◆ **ABOUT THIS TASK**:
Use the issue thread about stuck builds on infra.ci.jenkins.io to answer these:
(a) What kind of change, when applied, sets off the JobDSL refresh?
(b) On which jobs does the list of solutions suggest disabling tag discovery?
(c) What is entered under "Reproduction steps"?

◆ **PAGE EXTRACT**:
☆ ☆ ☆
[infra.ci.jenkins.io] Builds stucks due to GH API rate limit

dduportal commented 4 months ago

Service(s)

infra.ci.jenkins.io

Summary

Every time we apply a new JCasc change to infra.ci.jenkins.io, the JobDSL refresh (reapply?) kicks a lot of Multibranch pipeline scanning, which makes us reaching the "imposed" GH rate limit, locking builds for minutes or even 1 hour sometimes (time to get a renewed rate limit).

This unwanted behavior is slowing us down almost every weeks now: a fix or compensation measure is required.

There are multiple solutions here (to be discussed and reported in team meeting when triaging this issue)

(to validate) Use skipInitialBuildOnFirstBranchIndexing() for MB folders (ref. https://community.jenkins.io/t/multibranch-and-configuration-reload-triggering-rebuild-branch-indexing/9590/2)
Disable tag discovery on all jobs not requiring it
Use multiple GitHub Apps to spread the load between jobs
Others?

Reproduction steps

No response

dduportal commented 3 months ago

* (to validate) Use `skipInitialBuildOnFirstBranchIndexing()` for MB folders (ref. https://community.jenkins.io/t/multibranch-and-configuration-reload-triggering-rebuild-branch-indexing/9590/2)
☆ ☆ ☆
◆ **GIVEN RECORDS**:
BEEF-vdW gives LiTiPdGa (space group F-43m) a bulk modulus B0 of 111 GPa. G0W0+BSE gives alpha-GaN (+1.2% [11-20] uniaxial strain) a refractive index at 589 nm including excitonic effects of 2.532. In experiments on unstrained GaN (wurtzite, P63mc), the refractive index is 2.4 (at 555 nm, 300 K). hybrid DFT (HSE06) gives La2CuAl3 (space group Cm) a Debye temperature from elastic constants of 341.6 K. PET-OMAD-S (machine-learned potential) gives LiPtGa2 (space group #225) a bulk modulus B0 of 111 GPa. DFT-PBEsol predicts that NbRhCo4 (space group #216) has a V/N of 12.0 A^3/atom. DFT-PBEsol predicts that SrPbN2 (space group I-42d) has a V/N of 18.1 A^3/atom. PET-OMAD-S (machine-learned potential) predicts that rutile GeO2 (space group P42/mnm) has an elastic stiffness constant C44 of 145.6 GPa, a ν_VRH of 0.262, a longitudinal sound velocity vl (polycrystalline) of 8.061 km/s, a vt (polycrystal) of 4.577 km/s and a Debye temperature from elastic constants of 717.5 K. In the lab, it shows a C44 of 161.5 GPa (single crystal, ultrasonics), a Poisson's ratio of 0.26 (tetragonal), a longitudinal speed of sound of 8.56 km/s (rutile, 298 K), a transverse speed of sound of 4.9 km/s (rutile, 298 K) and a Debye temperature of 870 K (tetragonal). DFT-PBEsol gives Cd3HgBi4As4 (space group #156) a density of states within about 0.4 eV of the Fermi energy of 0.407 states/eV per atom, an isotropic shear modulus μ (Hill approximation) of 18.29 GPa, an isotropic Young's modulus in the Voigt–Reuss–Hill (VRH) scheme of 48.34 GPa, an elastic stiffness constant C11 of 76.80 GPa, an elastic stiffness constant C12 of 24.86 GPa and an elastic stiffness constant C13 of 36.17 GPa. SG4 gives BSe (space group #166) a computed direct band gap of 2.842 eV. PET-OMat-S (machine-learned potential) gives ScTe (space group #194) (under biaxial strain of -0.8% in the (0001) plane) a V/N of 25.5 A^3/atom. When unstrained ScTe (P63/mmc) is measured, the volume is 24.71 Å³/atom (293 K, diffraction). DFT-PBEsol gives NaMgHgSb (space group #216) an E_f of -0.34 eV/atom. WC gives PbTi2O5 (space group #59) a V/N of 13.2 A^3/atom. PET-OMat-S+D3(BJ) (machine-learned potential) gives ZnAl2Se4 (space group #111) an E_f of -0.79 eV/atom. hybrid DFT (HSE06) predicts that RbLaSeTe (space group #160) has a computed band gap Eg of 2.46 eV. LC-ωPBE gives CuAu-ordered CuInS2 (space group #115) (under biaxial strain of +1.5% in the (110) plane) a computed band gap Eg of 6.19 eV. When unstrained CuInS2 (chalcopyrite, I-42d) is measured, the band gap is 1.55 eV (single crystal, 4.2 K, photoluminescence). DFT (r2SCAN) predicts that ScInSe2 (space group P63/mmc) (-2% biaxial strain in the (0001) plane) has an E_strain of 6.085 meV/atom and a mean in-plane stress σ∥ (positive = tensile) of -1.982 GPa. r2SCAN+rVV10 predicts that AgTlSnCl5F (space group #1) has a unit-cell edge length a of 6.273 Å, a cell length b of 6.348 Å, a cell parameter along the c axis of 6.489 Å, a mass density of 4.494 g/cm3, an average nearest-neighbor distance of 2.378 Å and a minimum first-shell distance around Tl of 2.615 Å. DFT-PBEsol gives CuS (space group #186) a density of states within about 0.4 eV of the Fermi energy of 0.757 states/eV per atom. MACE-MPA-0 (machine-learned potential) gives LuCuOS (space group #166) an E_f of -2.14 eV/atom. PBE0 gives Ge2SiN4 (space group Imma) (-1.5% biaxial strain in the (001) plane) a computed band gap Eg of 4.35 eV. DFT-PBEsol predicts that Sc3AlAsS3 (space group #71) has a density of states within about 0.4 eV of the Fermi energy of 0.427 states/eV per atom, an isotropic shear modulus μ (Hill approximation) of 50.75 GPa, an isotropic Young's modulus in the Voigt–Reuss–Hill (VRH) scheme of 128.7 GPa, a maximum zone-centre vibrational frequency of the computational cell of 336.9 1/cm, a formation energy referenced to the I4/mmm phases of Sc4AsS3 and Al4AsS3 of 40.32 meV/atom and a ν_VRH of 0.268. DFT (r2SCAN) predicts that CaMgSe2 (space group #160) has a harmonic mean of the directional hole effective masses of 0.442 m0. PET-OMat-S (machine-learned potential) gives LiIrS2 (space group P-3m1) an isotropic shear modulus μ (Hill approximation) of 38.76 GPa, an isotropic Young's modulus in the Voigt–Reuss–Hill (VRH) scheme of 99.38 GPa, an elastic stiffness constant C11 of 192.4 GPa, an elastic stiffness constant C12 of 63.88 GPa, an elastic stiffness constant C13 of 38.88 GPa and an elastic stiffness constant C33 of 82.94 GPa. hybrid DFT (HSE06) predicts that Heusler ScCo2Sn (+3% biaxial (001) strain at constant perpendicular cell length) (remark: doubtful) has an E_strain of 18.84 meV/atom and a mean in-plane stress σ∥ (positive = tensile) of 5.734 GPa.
☆ ☆ ☆
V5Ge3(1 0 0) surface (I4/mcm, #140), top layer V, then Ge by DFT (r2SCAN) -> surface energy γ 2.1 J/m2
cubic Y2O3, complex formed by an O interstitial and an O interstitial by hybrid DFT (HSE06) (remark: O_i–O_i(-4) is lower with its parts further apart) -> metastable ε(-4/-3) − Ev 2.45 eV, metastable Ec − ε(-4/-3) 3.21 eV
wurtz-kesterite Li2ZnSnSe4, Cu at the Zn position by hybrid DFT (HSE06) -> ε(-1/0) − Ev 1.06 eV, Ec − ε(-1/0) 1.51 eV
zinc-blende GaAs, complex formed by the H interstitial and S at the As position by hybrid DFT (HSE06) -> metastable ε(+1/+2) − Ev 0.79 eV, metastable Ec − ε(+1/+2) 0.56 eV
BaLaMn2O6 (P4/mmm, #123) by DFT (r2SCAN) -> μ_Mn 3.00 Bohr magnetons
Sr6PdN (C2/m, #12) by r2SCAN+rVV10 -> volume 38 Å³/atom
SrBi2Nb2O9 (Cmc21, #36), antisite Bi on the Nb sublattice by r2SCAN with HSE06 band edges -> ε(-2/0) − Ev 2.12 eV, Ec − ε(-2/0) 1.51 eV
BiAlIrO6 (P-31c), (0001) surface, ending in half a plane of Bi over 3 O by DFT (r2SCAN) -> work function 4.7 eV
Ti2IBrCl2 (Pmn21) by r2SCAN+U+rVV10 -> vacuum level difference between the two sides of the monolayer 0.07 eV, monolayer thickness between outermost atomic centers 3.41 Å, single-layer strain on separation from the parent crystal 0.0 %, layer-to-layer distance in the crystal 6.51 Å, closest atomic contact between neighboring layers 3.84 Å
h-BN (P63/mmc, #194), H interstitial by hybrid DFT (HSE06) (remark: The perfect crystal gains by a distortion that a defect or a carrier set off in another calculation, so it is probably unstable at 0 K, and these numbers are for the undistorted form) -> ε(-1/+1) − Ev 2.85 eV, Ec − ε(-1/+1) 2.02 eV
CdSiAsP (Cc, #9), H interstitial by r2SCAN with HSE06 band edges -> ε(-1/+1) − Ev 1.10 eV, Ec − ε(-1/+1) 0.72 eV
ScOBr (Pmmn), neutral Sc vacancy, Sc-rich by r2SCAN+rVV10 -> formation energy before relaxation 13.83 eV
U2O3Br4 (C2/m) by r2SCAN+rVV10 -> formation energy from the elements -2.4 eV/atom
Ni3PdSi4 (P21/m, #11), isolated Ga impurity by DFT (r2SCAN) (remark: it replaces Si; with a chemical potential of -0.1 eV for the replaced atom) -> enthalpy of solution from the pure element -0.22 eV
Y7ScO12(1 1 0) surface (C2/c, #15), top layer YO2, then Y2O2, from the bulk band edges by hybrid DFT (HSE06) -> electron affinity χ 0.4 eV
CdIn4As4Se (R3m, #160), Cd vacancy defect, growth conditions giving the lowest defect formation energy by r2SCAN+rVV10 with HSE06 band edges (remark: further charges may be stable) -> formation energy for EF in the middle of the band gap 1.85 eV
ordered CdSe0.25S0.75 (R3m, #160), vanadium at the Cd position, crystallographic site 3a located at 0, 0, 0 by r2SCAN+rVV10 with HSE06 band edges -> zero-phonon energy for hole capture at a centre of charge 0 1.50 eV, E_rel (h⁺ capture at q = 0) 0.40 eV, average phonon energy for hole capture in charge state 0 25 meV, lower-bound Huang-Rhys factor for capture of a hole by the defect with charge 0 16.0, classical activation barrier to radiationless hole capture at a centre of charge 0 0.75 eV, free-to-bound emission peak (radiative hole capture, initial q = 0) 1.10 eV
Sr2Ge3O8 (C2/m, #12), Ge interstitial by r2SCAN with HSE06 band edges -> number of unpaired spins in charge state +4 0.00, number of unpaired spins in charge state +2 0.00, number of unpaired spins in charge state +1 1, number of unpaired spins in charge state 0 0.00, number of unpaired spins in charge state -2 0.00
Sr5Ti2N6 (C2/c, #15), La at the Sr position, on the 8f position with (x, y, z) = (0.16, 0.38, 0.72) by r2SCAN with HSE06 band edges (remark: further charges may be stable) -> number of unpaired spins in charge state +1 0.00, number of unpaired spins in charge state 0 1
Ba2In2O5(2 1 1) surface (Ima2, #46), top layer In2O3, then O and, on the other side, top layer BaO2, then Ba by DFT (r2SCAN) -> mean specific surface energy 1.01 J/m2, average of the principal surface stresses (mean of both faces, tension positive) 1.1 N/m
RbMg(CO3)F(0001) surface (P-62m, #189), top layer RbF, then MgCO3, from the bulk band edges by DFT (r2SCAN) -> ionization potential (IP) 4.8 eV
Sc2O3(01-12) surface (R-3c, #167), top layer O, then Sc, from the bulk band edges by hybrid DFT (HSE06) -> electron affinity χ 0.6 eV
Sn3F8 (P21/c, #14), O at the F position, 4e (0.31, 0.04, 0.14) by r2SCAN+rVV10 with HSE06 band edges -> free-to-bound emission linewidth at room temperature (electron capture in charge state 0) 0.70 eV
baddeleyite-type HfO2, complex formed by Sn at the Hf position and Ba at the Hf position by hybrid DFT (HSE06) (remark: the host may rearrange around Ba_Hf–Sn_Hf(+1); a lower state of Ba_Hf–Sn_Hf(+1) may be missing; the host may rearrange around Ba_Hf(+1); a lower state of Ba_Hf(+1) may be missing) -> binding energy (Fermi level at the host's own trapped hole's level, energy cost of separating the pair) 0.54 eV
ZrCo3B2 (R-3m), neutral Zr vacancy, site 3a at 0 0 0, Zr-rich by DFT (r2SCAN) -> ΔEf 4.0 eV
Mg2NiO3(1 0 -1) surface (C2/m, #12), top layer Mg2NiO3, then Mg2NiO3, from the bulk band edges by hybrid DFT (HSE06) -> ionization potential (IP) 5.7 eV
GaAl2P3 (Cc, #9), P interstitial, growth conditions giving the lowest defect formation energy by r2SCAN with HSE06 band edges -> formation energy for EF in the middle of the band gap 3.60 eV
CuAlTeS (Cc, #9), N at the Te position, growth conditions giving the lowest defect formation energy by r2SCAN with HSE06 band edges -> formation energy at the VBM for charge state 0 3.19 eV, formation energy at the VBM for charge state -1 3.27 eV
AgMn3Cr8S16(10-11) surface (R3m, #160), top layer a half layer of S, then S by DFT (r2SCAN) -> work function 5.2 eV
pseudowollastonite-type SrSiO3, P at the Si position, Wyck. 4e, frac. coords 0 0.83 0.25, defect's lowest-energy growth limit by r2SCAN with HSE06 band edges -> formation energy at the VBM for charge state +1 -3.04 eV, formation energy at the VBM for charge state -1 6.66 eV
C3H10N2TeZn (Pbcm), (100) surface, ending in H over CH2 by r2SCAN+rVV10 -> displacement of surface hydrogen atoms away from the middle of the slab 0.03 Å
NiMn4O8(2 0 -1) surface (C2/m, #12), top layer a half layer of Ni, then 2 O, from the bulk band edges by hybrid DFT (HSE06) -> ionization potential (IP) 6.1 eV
☆ ☆ ☆
◆ **TASK OUTPUT**:
(a) A new JCasc change to infra.ci.jenkins.io
(b) All jobs not requiring it
(c) "No response"